> _Required work_
In these entries, tally the lines where "OMat" occurs. Respond with only the count.

**** Information shown ****

First-principles data

Task: estimate the DFT (PBEsol) result for Mo5Ta4Ti in P4/mmm.
Answer: volume per atom 16.1 A^3/atom

Q: What does PET-OMat-S (machine-learned potential) give for Pt5Zn4Ga in P4/mmm?
A: The volume per atom is 14.7 A^3/atom.

Q: What does DFT (PBEsol) give for Ga5Sb3Se3 in Pmm2?
A: The volume per atom is 27.7 A^3/atom.

Q: What does DFT (r2SCAN) give for AsCTi2 in R-3m?
A: The volume per atom is 13.4 A^3/atom.

Q: What does DFT (r2SCAN) give for Mg2P2Sr in P-3m1?
A: The volume per atom is 23.2 A^3/atom.

Q: What does PET-OMat-S+D3(BJ) (machine-learned potential) give for YHI2 in R3m?
A: The volume per atom is 25.7 A^3/atom.

Q: What does DFT (PBEsol) give for NiCu3Al in R3m?
A: The volume per atom is 11.8 A^3/atom.

Q: What does DFT (r2SCAN) give for Zr5NiPt2 in P-4m2?
A: The volume per atom is 18.7 A^3/atom.

Q: What does PET-MAD-S 1.6 (machine-learned potential) give for P2PdSi3 in P1?
A: The volume per atom is 17.1 A^3/atom.

Task: estimate the DFT (PBEsol) result for MgZr in P4/nmm.
Answer: volume per atom 22.2 A^3/atom

Q: What does DFT (PBEsol) give for BiLa2SbY2 in Imma?
A: The volume per atom is 30.7 A^3/atom.

Q: What does MACE-MPA-0 (machine-learned potential) give for Rh4TiV3 in I4/mmm?
A: The volume per atom is 14.0 A^3/atom.

Task: estimate the PET-OMat-S (machine-learned potential) result for AuCu4 in I4/mmm.
Answer: volume per atom 13.1 A^3/atom

Task: estimate the DFT (r2SCAN) result for CoNiSi2Zr2 in Pmc2_1.
Answer: volume per atom 14.7 A^3/atom

Task: estimate the DFT (r2SCAN) result for As3N2Ni4SbSr4 in P1.
Answer: volume per atom 19.6 A^3/atom

Task: estimate the DFT (r2SCAN) result for Co3NiRh2 in C2/m (remark: doubtful).
Answer: volume per atom 12.0 A^3/atom

Task: estimate the DFT (PBEsol) result for Ga2MnRhRu2 in C2/m (remark: not the ground state).
Answer: volume per atom 13.2 A^3/atom

Q: What does DFT (LDA) give for MgPbSe3Sn in C2?
A: The volume per atom is 25.1 A^3/atom.

Task: estimate the DFT (r2SCAN) result for As2BaMnO8 in C2/m (remark: not the ground state).
Answer: volume per atom 14.0 A^3/atom

Q: What does hybrid DFT (HSE06) give for Al2Se3 in Cm?
A: The volume per atom is 25.4 A^3/atom.
Experimentally, Al2Se3 (Cc) has a volume of 24.63 Å³/atom (diffraction).

Q: What does DFT (PBEsol) give for ordered Hf0.25Zr1.75N in P3m1?
A: The volume per atom is 15.9 A^3/atom.

Task: estimate the DFT (r2SCAN) result for CHf2Ni in Cmcm.
Answer: volume per atom 14.4 A^3/atom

****

> _Response to this task_
3